*Task statement*:
According to the thread below about running Perl 5 on Turkish, which bug fix is needed for utf8::ToSpecUpper{i} to work?

Front page | perl.perl5.porters |
Postings from May 2010
Re: Running Perl 5 on Turkish (Was : Is lc(\x{130}) -> i\x{307} abug?)
Thread Previous
|
Thread Next
From:
karl williamson
Date:
May 24, 2010 22:05
Subject:
Re: Running Perl 5 on Turkish (Was : Is lc(\x{130}) -> i\x{307} abug?)
Message ID:
4BFB5A42.1000802@khwilliamson.com
Burak Gürsoy wrote:
>> -----Original Message-----
>> From: karl williamson [mailto:public@khwilliamson.com]
>> Sent: Saturday, May 22, 2010 11:18 PM
>> To: Burak Gürsoy
>> Cc: perl5-porters@perl.org; David Nicol; Tom Christiansen; Rafael
>> Garcia-Suarez
>> Subject: Running Perl 5 on Turkish (Was : Is lc(\x{130}) -> i\x{307} a
>> bug?)
>>
>
> [snip]
>
>> I've done some more research on this matter, and have found some
>> work-arounds. First of all, if one has just a few code points to
>> override the casing of, you can do the following:
>
> Hi Karl,
>
>> my $upper = "$Config{privlib}/unicore/To/Upper.pl";
>>
>> sub ToUpper {
>> my $official = do $upper;
>> $utf8::ToSpecUpper{'i'} = "\x{0130}"; # override official
>> return $official;
>> }
>
> Thanks for taking the trouble to test these. However I have some issues.
> First of all, %utf8::* hashes does not seem to do the trick. As you showed
> below, utf8::upgrade() works indeed to bypass the utf8 requirement, but
> I still have to do this:
>
> sub ToUpper {
> return <<"FOO";
> 0131\t\t0049
> 0069\t\t0130
> FOO
> }
>
> to have the correct results from uc(). Can't see what
> $utf8::ToSpecUpper{'i'} does,
> and your ToUpper() returns something else and this is used instead ot the
> hash while
> uc() operates on the parameter?
I'm sorry that I forgot the following: to get the utf8::ToSpecUpper{i}
to work requires a bug fix that I have locally, but which hasn't yet
been applied to blead, much less be in 5.12. That fix is [perl #75098]
>
> And btw, the usage of ToTitle() and ToFold() is not documented IIRC, but I
> expected them to work. However, defining them does not seem to have any
> effect (to alter [ul]cfirst()).

*Material supplied*:
Computed values

Formula; Symmetry; Case; Method; Remark; Result; expt.
MgLiVO4; Cmcm; -; PBEsol; -; static dielectric constant ε0 9.4; static permittivity 9.1 (microwave dielectric measurement)
YAlCl6; C2; -; DD-r2SCANH+SOC; -; calculated smallest valence-to-conduction band gap at the same k-point 7.981 eV; -
VWAl; Cmcm; -; HSE06; -; minimum optical phonon frequency ω_min at the Γ point (imaginary modes negative) 81.67 cm-1; -
In4AlN5; R3m; -4.5% uniaxial deformation along [1-100], cell otherwise fixed; r²SCAN; -; minimum optical phonon frequency ω_min at the Γ point (imaginary modes negative) 50.81 cm-1; -
Cs2KZrOCl5; I4mm; -; HSE06; without LO-TO splitting; ω_max(Γ) 846 cm-1; -
Cu2HgPbSe2Te2; Fmm2; -; HSE06; -; calculated bandgap energy 0.00 eV; -
delafossite silver aluminum oxide; R-3m; (10-10)-plane biaxial strain: +1.5%, cell clamped out of plane; r²SCAN; -; "strain energy Es 6.767 meV/atom; mean in-plane normal stress in the tension-positive convention 6.613 GPa"; -
CdZn7S5Se3; P3m1; -; PET-OMat-S+D3(BJ) (machine-learned potential); -; formation enthalpy -0.75 eV per atom; -
Mg5CdPt4Au2; I4/mmm; -; r²SCAN; -; mean atomic volume 16.4 A^3/atom; -
Fr2Rb6Te3Se; Fmm2; -; HSE06; -; calculated smallest valence-to-conduction band gap at the same k-point 2.443 eV; -
Ga3NAs2; P3m1; +2.4% biaxial strain in the (10-10) plane; LDA; without LO-TO splitting; ω_max(Γ) 557 cm-1; -
K2CaMg2Te4; C2/m; -; PBEsol; -; elastic-constant Debye temperature TD 178.3 K; -
La2Au3Cu; Pmm2; -; r2SCAN+D3(BJ); doubtful: it includes the strain energy of another functional's geometry; formation enthalpy -0.74 eV per atom; -
Zr3In; Pm-3n; -; WC; -; density of states N(E) averaged over approximately EF ± 0.2 eV 1.155 states/eV per atom; -
Zr8In; I4/mmm; -; PBEsol; -; mean atomic volume 22.0 A^3/atom; -
SnHgS2; C2; -; r²SCAN; doubtful: it relaxed to a cell whose proportions differ from the given one's by over 8%; mean atomic volume 25.4 A^3/atom; -
Sr2CaPbTe4; P2/m; -; r²SCAN; -; formation enthalpy -1.61 eV per atom; -
KLuSe2; P-3m1; -; r²SCAN; -; "minimum optical phonon frequency ω_min at the Γ point (imaginary modes negative) 81.00 cm-1; average ε∞ 4.967; long-wavelength refractive index n∞ averaged over polarisation directions 2.229; birefringence (ne − no) -0.288"; -
V8Pd; I4/mmm; at 3 GPa; r²SCAN; -; "a-axis length 8.845 angstrom; lattice constant c 3.034 angstrom; ρ 7.190 g/cm³; average nearest-neighbor distance 2.535 angstrom"; -
Sr2AgAl; Amm2; -; r²SCAN; -; room-temperature resistivity 35.1 μΩ cm; -
Zr5Te; C2/m; -; r2SCAN+SOC; -; density of states N(E) averaged over approximately EF ± 0.2 eV 0.972 states/eV per atom; -
L12 Ni3Ge; -; -; PBEsol; -; minimum optical phonon frequency ω_min at the Γ point (imaginary modes negative) 171.5 cm-1; -
Ta4AlSi; I422; -; r2SCAN-L; -; mean atomic volume 16.5 A^3/atom; -
TaMoCo2; Pmmm; -; PBEsol; -; calculated bandgap energy 0.00 eV; -
RhCuAg3; Cm; -; PBEsol; -; "longitudinal sound speed in the polycrystalline material 4.366 km s⁻¹; transverse wave speed cT in a polycrystalline solid 1.971 km s⁻¹; elastic-constant Debye temperature TD 268.4 K"; -
Hf3GeO8; I-42m; -; r2SCAN+D3(BJ); -; "average ε∞ 4.519; long-wavelength refractive index n∞ averaged over polarisation directions 2.126; birefringence (ne − no) -0.076"; -
ZrRuFeSn; F-43m; -; r²SCAN; -; minimum optical phonon frequency ω_min at the Γ point (imaginary modes negative) 194.2 cm-1; -
Fe2AlGa3O8; R-3m; -; r²SCAN; "not the ground state; doubtful: the run may have ended in a false, metastable or unconverged electronic or spin state"; "density of states N(E) averaged over approximately EF ± 0.4 eV 0.391 states/eV per atom; spin polarization near the Fermi level -99.08 %"; -
NbW3; Immm; external pressure of 8 GPa; r²SCAN; -; "a-axis length 3.165 angstrom; b-axis length 4.481 angstrom; lattice constant c 8.969 angstrom; ρ 16.83 g/cm³; average nearest-neighbor distance 2.731 angstrom"; -
Pd4CuGaAs; P4/mmm; -; PBEsol; without LO-TO splitting; ω_max(Γ) 232 cm-1; -
beta-HgS; F-43m; +1.2% shear strain between [110] and [001]; PBEsol; without LO-TO splitting; ω_max(Γ) 172 cm-1; HgS (F-43m): highest zone-centre phonon 177 cm⁻¹ (film, optical spectra)
Hf3ZrC2N2; P4/mmm; -; r²SCAN; -; density of states N(E) averaged over approximately EF ± 0.2 eV 0.208 states/eV per atom; -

*Written response*:
Bug fix [perl #75098].